Walter Wolf’s Porsche 935 is a snarling street-legal Le Mans winner

Say hello to the only road-going Porsche 935 Kremer K3 in existence, ordered new in 1979 by the Austrian-Canadian oil magnate Walter Wolf. It’s 98 percent Le Mans winner, two percent 930 Turbo, and 100 percent gaga. Incidentally, it’s also a car with an intriguing link to Classic Driver…

Imagine, if you will, approaching a motorsport engineering company such as Prodrive or Michelotto and asking them to build you a Le Mans-specification GTE Aston Martin or Ferrari for the road, complete with a personalised leather interior from the road cars upon which they’re loosely based and a stereo loud enough to fuel a week-long rave. They’d probably laugh in your face and see you on your way.

That wasn’t the response Walter Wolf received from the Kremer brothers in 1979, however, when he commissioned a street-legal K3, Kremer’s ultra-successful evolution of the Porsche 935. That could have been because of his good standing in the motorsport world – or, more likely, his enormous wealth.

Having emigrated, penniless, from his native Austria to Canada in the 1950s, Wolf became an astute businessman and made a fortune in the oil industry.
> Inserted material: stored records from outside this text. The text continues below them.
Computed values

formula  space group  system  functional  result  experiment
Mn3GeO8  Cmmm  -  HSE06  computed bandgap 2.1 eV  -
TlB<sub>4</sub>N<sub>4</sub>  P2/m  -  r2SCAN+rVV10  transparency bandwidth above the lowest plasmon energy 0.91 eV; spectral width of the hyperbolic region 1.99 eV; chroma C* 57; L* 76; a* -4; b* value 57  -
LiPdSb  P6<sub>3</sub>/mmc  -  r2SCAN  elastic shear modulus 19 GPa; Young's modulus E 53 GPa  -
(10-1)-oriented BaLaN<sub>4</sub> surface  C2  -  r2SCAN  surface energy per unit area 0.6 J/m²  -
ordered PbTe<sub>0.5</sub>Se<sub>0.5</sub>  R-3m  -  r2SCAN+rVV10  elastic shear modulus 29 GPa; Young's modulus E 72 GPa  -
tetragonal TiSnO<sub>3</sub>  -  -  HSE06  computed min. direct gap 3.32 eV  -
SrAuIn<sub>6</sub>  P4/mmm  -  r2SCAN  total magnetic moment per atom 0.0 μB/atom  -
CaGaB<sub>2</sub>O<sub>5</sub>(OH)  Pna2<sub>1</sub>  -  G0W0 with spin-orbit coupling  computed bandgap 7.5 eV  -
Y<sub>2</sub>Bi<sub>5</sub>Ga<sub>2</sub>O<sub>11</sub>  Aem2  -  r2SCAN  formation energy from the elements -1.9 eV/atom  -
BaCu2  P6/mmm  -  r2SCAN  mass density 5.97 g/cm3; signed distance to the hull of all other phases (positive above) 42 meV per atom; crystal binding energy relative to isolated atoms 3.26 eV/atom; DOS at E<sub>F</sub> 0.43 per eV per atom  -
Sc<sub>2</sub>WC<sub>3</sub>  P3<sub>1</sub>12  -  r2SCAN  mass density 7.50 g/cm3; signed distance to the hull of all other phases (positive above) 12 meV per atom; crystal binding energy relative to isolated atoms 7.02 eV/atom; DOS at E<sub>F</sub> 0.14 per eV per atom  -
CuInHfS<sub>3</sub>  Cmcm  -  r2SCAN  formation energy from the elements -1.1 eV/atom  -
TiAgAu<sub>3</sub>  Cm  -  LDA  elastic shear modulus 54 GPa; Young's modulus E 148 GPa  -
Ba<sub>2</sub>LaAu<sub>2</sub>Zn  P4/mmm  -  r2SCAN  incompressibility 38 GPa  -
(112)-oriented HoScZn surface  Pnma  -  PBEsol  surface energy per unit area 1.4 J/m²  -
CuBO<sub>2</sub>  I-42d  temperature: 300  r2SCAN+U  phonon thermal conductivity in the c direction at 300 K from the BTE with r2SCAN+U force constants 10.78 W/(m·K)  -
Rb<sub>3</sub>ReO<sub>5</sub>  P2<sub>1</sub>  -  r2SCAN0  computed min. direct gap 5.39 eV; mass density 4.46 g/cm3; signed distance to the hull of all other phases (positive above) 36 meV per atom  -
MgHfAlB<sub>6</sub>  P6mm  -  r2SCAN  mass density 5.85 g/cm3; signed distance to the hull of all other phases (positive above) 57 meV per atom; crystal binding energy relative to isolated atoms 5.85 eV/atom; DOS at E<sub>F</sub> 0.07 per eV per atom  -
Ti<sub>3</sub>Po<sub>2</sub>O<sub>10</sub>  P1  -  r2SCAN  incompressibility 85 GPa  -
Fe<sub>4</sub>CoAlSi<sub>4</sub>  R3m  -  PBEsol  elastic shear modulus 132 GPa; Young's modulus E 337 GPa  -
GaAl2GeO5N  Cm  -  HSE06  formation energy from the elements -2.1 eV/atom  -
NiMn<sub>2</sub>F<sub>6</sub>  R3  -  r2SCAN+U  mass density 3.88 g/cm3  -
SrCdOS  P63mc  -  r2SCAN  mass density 4.77 g/cm3; signed distance to the hull of all other phases (positive above) -18 meV per atom; crystal binding energy relative to isolated atoms 4.08 eV/atom  -
DyMg<sub>2</sub>Ir<sub>3</sub>  P-3m1  -  phonons alone in r2SCAN, at 300 K  r2SCAN electron mean free path at 300 K 21.6 nm  -
GaSiP2ON5  P1  temperature: 300  Boltzmann equation in r2SCAN  direction-averaged lattice contribution to the thermal conductivity at 300 K from Boltzmann transport theory at the r2SCAN level 39.65 W/(m·K); r2SCAN phonon thermal conductivity κ<sub>ph</sub> in the direction of poorest heat conduction at 300 K 32.3 W/(m·K); max-to-min anisotropy ratio of the phonon thermal conductivity at 300 K from r²SCAN BTE calculations 1.42; mean fractional phonon linewidth at T = 300 K from r²SCAN Boltzmann transport calculations 0.57 %; off-diagonal share of the lattice thermal conductivity at 300 K from r2SCAN Boltzmann transport 0.26 %  -
(114)-oriented SrTi<sub>2</sub>SnO<sub>6</sub> surface  I4mm  -  r2SCAN  surface energy per unit area 0.9 J/m²  -
(001)-oriented MgZn<sub>4</sub>InAlO<sub>8</sub> surface  P2<sub>1</sub>/c  -  r2SCAN  surface energy per unit area 0.6 J/m²  -
ThMgNi<sub>4</sub>  F-43m  -  r2SCAN  V/N 15 A^3/atom  -
FeNbO<sub>4</sub> (iron(III) niobate)  P2<sub>1</sub>2<sub>1</sub>2<sub>1</sub>  -  r2SCAN+U  V/N 11 A^3/atom  FeNbO4 (P2/c): volume 10.82 Å³/atom (diffraction)
CaVO<sub>3</sub>  Pnma  -  HSE06, on the structure from r2SCAN+U, of the electrons alone, at long wavelengths  optical birefringence 0.015; refractive index 1.866  -
CuAuSiTe3  P21  -  HSE06  computed min. direct gap 0.88 eV  -
Ga2AlAs3  Cmc21  -  HSEsol  computed min. direct gap 1.77 eV; computed band gap with SOC 1.65 eV; mass density 4.84 g/cm3; signed distance to the hull of all other phases (positive above) 12 meV per atom  -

* PdPt<sub>2</sub>IrSi<sub>4</sub> in No. 6, V<sub>Si</sub><sup>×</sup> (site 3 of 4), (001) biaxial strain ε = +2% (indexed on the ordered crystal's axes), 32 atoms per cell, elemental reference states: PET-MAD-S 1.6 (machine-learned potential) defect formation enthalpy ΔH<sub>f</sub> 1.9 eV
* Zn<sub>3</sub>Cd<sub>3</sub>S<sub>5</sub>Se in No. 156, V<sub>Cd</sub><sup>×</sup> (site 2 of 3), 36-atom cell, chemical potentials of the pure elements: PET-OMat-S (machine-learned potential) defect formation enthalpy ΔH<sub>f</sub> 3.4 eV
* Mn<sub>2</sub>PAsS<sub>6</sub>, V<sub>S</sub><sup>×</sup> (next to 1 P) in a sheet, 30-atom cell, chemical potentials of the pure elements: DFT (PBE) defect formation enthalpy ΔH<sub>f</sub> 0.7 eV
* Ti<sub>5</sub>Te<sub>4</sub> in No. 87, V<sub>Ti</sub><sup>×</sup> (12-fold site), 27-atom cell, Te-rich growth conditions: DFT (PBE) defect formation enthalpy ΔH<sub>f</sub> 0.2 eV
* ZrTiSe4 in P2/m, neutral Se vacancy (next to 2 Ti and 1 Zr), under +2.4% of biaxial strain in the (100) plane, 24-atom cell, from the pure elements: PBE+D3(BJ) defect formation enthalpy ΔH<sub>f</sub> 2.1 eV
* orthorhombic PdSe<sub>2</sub>, Pd<sub>Se</sub><sup>×</sup>, 24-atom cell, Se-rich growth conditions: rVV10 defect formation enthalpy ΔH<sub>f</sub> 1.5 eV
* Hf4SnGeSi2O16 in P-4m2, neutral O vacancy (site 2 of 4), 24-atom cell, from the pure elements: DFT (PBEsol) (remark: doubtful) defect formation enthalpy ΔH<sub>f</sub> 3.6 eV
* AlNi in No. 166, Ni<sub>Al</sub><sup>×</sup>, +1.6% equibiaxial strain in (0001) ∥ cubic {111}, supercell size: 32 atoms, μ at the Al-rich limit: DFT-LDA (remark: doubtful: it includes the strain energy of another functional's geometry) defect formation enthalpy ΔH<sub>f</sub> 1.6 eV
* Ga<sub>3</sub>InO<sub>6</sub> in No. 8, V<sub>O</sub><sup>×</sup> (site 3 of 6), 30-atom cell, chemical potentials of the pure elements: PBE+D4 (remark: doubtful: it includes the strain energy of another functional's geometry) defect formation enthalpy ΔH<sub>f</sub> 4.2 eV
* GaAlAs2 in P3m1, neutral Ga-on-As antisite (site 6 of 8), 48-atom cell, from the pure elements: r2SCAN meta-GGA defect formation enthalpy ΔH<sub>f</sub> 2.6 eV
* AlInN<sub>2</sub> in No. 156, Al<sub>In</sub><sup>×</sup>, 36-atom cell, chemical potentials of the pure elements: DFT-LDA (remark: doubtful: it includes the strain energy of another functional's geometry) defect formation enthalpy ΔH<sub>f</sub> -3.2 eV
* B3 AlP, V<sub>P</sub><sup>×</sup>, 54-atom cell, P-rich growth conditions: DFT (PBE) defect formation enthalpy ΔH<sub>f</sub> 4.1 eV
* WMoGeSi3 in P4mm, neutral Si-on-Ge antisite, 24-atom cell, from the pure elements: MACE-MPA-0 (machine-learned potential) defect formation enthalpy ΔH<sub>f</sub> -0.6 eV
* GeSi<sub>3</sub> in No. 51, Ge<sub>i</sub><sup>×</sup>, 32-atom cell, Si-rich growth conditions: DFT (PBEsol) (remark: doubtful: a label or description may not fit the structure that was computed) defect formation enthalpy ΔH<sub>f</sub> 3.1 eV
* Ga3Al2NP4 in Cm, neutral Ga interstitial, 30-atom cell, from the pure elements: DFT (PBEsol) defect formation enthalpy ΔH<sub>f</sub> 0.5 eV
* fluorite-type CoSi<sub>2</sub>, H<sub>i</sub><sup>×</sup>, 24-atom cell, Co-rich growth conditions: MACE-MPA-0 (machine-learned potential) defect formation enthalpy ΔH<sub>f</sub> 1.0 eV
* CuOsZr<sub>2</sub> in No. 123, V<sub>Cu</sub><sup>×</sup>, 32-atom cell, chemical potentials of the pure elements: DFT (PBE) defect formation enthalpy ΔH<sub>f</sub> 1.1 eV
* Ge<sub>3</sub>Si<sub>11</sub> in No. 160, V<sub>Ge</sub><sup>×</sup> (next to 4 Ge), 42-atom cell, Ge-rich growth conditions: DFT (PBEsol) defect formation enthalpy ΔH<sub>f</sub> 2.2 eV
* MoHfSe₃Te in No. 156, neutral Te antisite on the Mo site, 24-atom simulation cell, with respect to the elemental phases: DFT (PBE) (remark: doubtful: it includes the strain energy of another functional's geometry) defect formation enthalpy ΔH<sub>f</sub> 4.2 eV
* TiGeO<sub>4</sub> in No. 113, V<sub>Ge</sub><sup>×</sup>, 24-atom cell, chemical potentials of the pure elements: r2SCAN meta-GGA defect formation enthalpy ΔH<sub>f</sub> 11.2 eV
* Ge<sub>3</sub>Sn<sub>2</sub>SiN<sub>8</sub> in No. 6, V<sub>Ge</sub><sup>×</sup> (site 3 of 3), 28-atom cell, chemical potentials of the pure elements: MACE-MPA-0 (machine-learned potential) defect formation enthalpy ΔH<sub>f</sub> 8.3 eV
* SnSiO<sub>4</sub> in No. 113, V<sub>Sn</sub><sup>×</sup>, 24-atom cell, chemical potentials of the pure elements: r2SCAN meta-GGA (remark: doubtful) defect formation enthalpy ΔH<sub>f</sub> 10.6 eV
* AlGa<sub>3</sub>As<sub>4</sub> in No. 38, V<sub>Ga</sub><sup>×</sup> (site 1 of 2), 32-atom cell, chemical potentials of the pure elements: SevenNet-0 (machine-learned potential) defect formation enthalpy ΔH<sub>f</sub> 2.1 eV
* Ni<sub>5</sub>Pt<sub>2</sub>IrSi<sub>8</sub> in No. 6, V<sub>Pt</sub><sup>×</sup> (next to 1 Ir, 2 Ni, 1 Pt and 6 Si), 32-atom cell, chemical potentials of the pure elements: DFT-LDA (remark: doubtful: it includes the strain energy of another functional's geometry) defect formation enthalpy ΔH<sub>f</sub> 2.4 eV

As you’d imagine from a self-made man who started with nothing, he developed a taste for the luxuries in life, not least exotic cars and motorsport.

An encounter with Frank Williams in 1975 ultimately led Wolf to establish his own Formula 1 outfit and, unbelievably, in its debut race at Buenos Aires in 1977, his car – designed by Harvey Postlethwaite and piloted by Jody Scheckter – fended off Ferrari and McLaren to win the race.

Never without his signature Ray-Ban General sunglasses, Wolf inevitably had a penchant for supercars, and none fitted the bill quite like a Lamborghini. But as with most of his endeavours, ‘off the shelf’ just wouldn’t do – his Countach ‘Walter Wolf Specials’, for example, were specially hand-built by Dallara, with more power, better brakes, wider tyres, and maple leaf decals.

There comes a point, though, where one tires even of a Lamborghini. And where do you look to next to deliver the sort of theatre and thrill that not even a Countach can deliver? Encouraged by their success in the sports car world, Wolf turned to the Kremer brothers, Erwin and Manfred, but he didn’t want one of their modified Porsche 935s to race – he wanted one to drive around Europe.

Kremer consulted closely with Wolf and emphasised to him that almost any mechanical aspect of the car could be adapted to his tastes. But in that respect, Wolf insisted the car was as close to the racer as possible. So, according to Kremer, the car is 98 percent identical to the K3 that won Le Mans outright in 1979.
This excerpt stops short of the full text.